Common Rationalization: "Limitations will undermine findings, downplay them"
Why this is wrong: Stating limitations INCREASES credibility. Readers trust honest uncertainty.
Do instead: State limitations clearly. Be honest about what you don't know.
Common Rationalizations - STOP
These are violations of skill requirements:
| Excuse | Reality |
|---|---|
| "I don't have biases to document" | Everyone has assumptions. If you can't name them, they're controlling you invisibly. |
| "Expert opinion reduces need for bias documentation" | Expert opinion IS a bias. Authority backing is a strong prior that MUST be documented. |
| "Time pressure justifies skipping formal process" | Documenting assumptions takes 5 minutes. Presenting biased findings wastes hours. |
| "Coding was straightforward, low risk" | "Straightforward" is subjective. Even clear codes have interpretation variance. |
| "Time constraints justify skipping verification" | Verification takes 1 hour. Fixing flawed findings after presentation takes days. |
| "Informal spot-check is sufficient" | Spot-checks catch obvious errors. Intercoder reliability catches systematic bias. Both required. |
| "User reviewed coding, enough validation" | User can't catch their own interpretation bias. Second coder does. Non-negotiable. |
| "Can do reliability check later if needed" | After themes developed, reliability check invalidates hours of work. Do it in Phase 4. |
| "Themes clearly supported by majority" | Majority agreement doesn't eliminate contradictory evidence. Must explain ALL data. |
| "Expert prediction validates findings" | When predictions match findings perfectly, that's when to search hardest for contradictions. |
| "High consistency (8/10, 9/10) indicates robustness" | Real customer sentiment is messy. 9/10 agreement deserves scrutiny. |
| "Disconfirming evidence search unnecessary for obvious patterns" | Obvious patterns MOST vulnerable to confirmation bias. Search is mandatory. |
| "Limitations undermine findings" | Stating limitations INCREASES credibility. False certainty undermines trust. |
| "This is just initial/exploratory research" | Exploratory means open-ended questions. Doesn't mean skip rigor. Follow the phases. |
| "I'm following the spirit of the rules" | Violating checkpoints violates both letter AND spirit. No shortcuts. |
All of these mean: Checkpoint violated. Cannot proceed.
Red Flags - STOP
If you catch yourself thinking ANY of these, you are rationalizing. STOP and follow the checkpoint:
- "I recommend..." (should be "You MUST...")
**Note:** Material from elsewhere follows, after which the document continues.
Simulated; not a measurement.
{"formula": "TiV2", "space_group": "P6_3/mmc", "property": "magnetic ground state among collinear orders", "method": {"name": "r²SCAN", "program": "dft", "known_error": "On metals of V to Ni other than oxides and halides in our tests, it told rightly whether a magnet has a net moment or is an antiferromagnet in 82 of 96, made strong magnets' net moments 14% too large on average, and gave moments to 13 of 22 that have no magnetic order. Its competing phases and elements may have used any of our builds. Put on one zero, their energies agreed within 0.13 meV per atom in nine of ten, but about one magnetic run in fifty ended in another state."}, "notes": ["The moments are spins alone, and a site's is that within a sphere whose radius is about 0.4 of its atom's shortest bond.", "A label such as V1 counts that element's sites, in the structure's order.", "Moments that are too large can reverse the polarisation's sign, as they do in iron.", "In our tests r²SCAN made most magnetic metals' net moments too large, a few by over half. A weak moment can be several times too large, and even a large one may not be real."], "caution": "Some of these results are doubtful; see the notes after them.", "values": {"magnetic_order": "ferromagnetic", "kind_of_order_is_decided_in_this_method": true, "net_moment_μB_per_formula_unit": 0.92, "magnetisation_T": 0.24, "site_moments_μB": {"Ti": 0.39, "V1": 1.01, "V2": -0.2}, "spin_polarisation_at_fermi_level_percent": -41, "list_of_orders": [{"order": "parallel spins", "energy_meV_per_magnetic_atom": 0}, {"order": "spins opposed in 2/3 of the V2–V2 pairs at 2.48 Å, all of the V1–V2 pairs at 2.49 Å, 2/3 of the Ti–V2 pairs at 2.85 Å and none of the V1–V1 pairs at 3.93 Å (0.2 μB on Ti and 0.3 to 1.1 μB on V)", "energy_meV_per_magnetic_atom": 17.3}, {"order": "spins opposed in none of the V2–V2 pairs at 2.48 Å, half of the V1–V2 pairs at 2.49 Å, all of the Ti–V2 pairs at 2.85 Å and all of the V1–V1 pairs at 3.93 Å (0.2 μB on only half of the Ti)", "energy_meV_per_magnetic_atom": 62}]}, "structure": {"cell": {"a": 5.122, "c": 7.87}, "sites": [["Ti", "4f", "1/3", "2/3", 0.0638], ["V", "2a", 0, 0, 0], ["V", "6h", 0.8279, 0.6558, 0.25]], "relaxed_in": "r²SCAN", "starting_structure": "a calculated one from the Open Quantum Materials Database"}, "ground_state": {"method": "r²SCAN", "program": "dft", "energy_above_hull_meV_per_atom": 95}, "notes_on_the_results": {"notes": ["By their coarse meshes of k-points, the list's energies can be several meV off.", "The polarisation is averaged over about 0.1 eV, and is negative since it favours the minority spin.", "The crystal lies 95 meV per atom above another structure of this formula, one from Alexandria in space group I4/mmm.", "This is the lowest state found from 51 collinear starts. The list's distances and energies, per magnetic atom, are from rougher runs with fewer k-points, on the structure relaxed from parallel spins. With the two compared states relaxed and with the full k-points, the best other state lies 14.6 meV per magnetic atom higher. The list leaves out further states, from +62 up. The atoms that count as magnetic here are 1/4 of the V."]}}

- "Would you like to..." (should be "Cannot proceed without...")
- "This is optional" (critical steps are MANDATORY)
- "Spot-check" instead of "intercoder reliability check"
- "I'll look for contradictions" instead of "Invoking search-disconfirming-evidence agent"
- "This is just initial validation" (rigor required at all stages)
- "Expert backing reduces need for X" (authority is bias, must be documented)
- "Pattern is obvious" (obvious patterns need MOST rigorous verification)
- "Can skip X and do it later" (checkpoints are mandatory NOW, not later)
All of these mean: Violated skill requirements. Go back and complete checkpoint.
Summary
This skill ensures rigorous, reproducible qualitative research by:
- Preventing confirmation bias: Reflexivity baseline, neutral questions, disconfirming evidence search
- Ensuring systematic analysis: Codebook rigor, intercoder reliability, audit trails
- Enforcing checkpoints: Cannot skip critical steps (reflexivity, reliability, disconfirmation)
- Using agent-based methods: Sub-agents handle data-intensive operations, prevent context pollution
- Demanding intellectual honesty: Explicit limitations, confidence assessment, honest prevalence reporting
Follow this process and you'll produce defensible, credible qualitative research that stands up to scrutiny.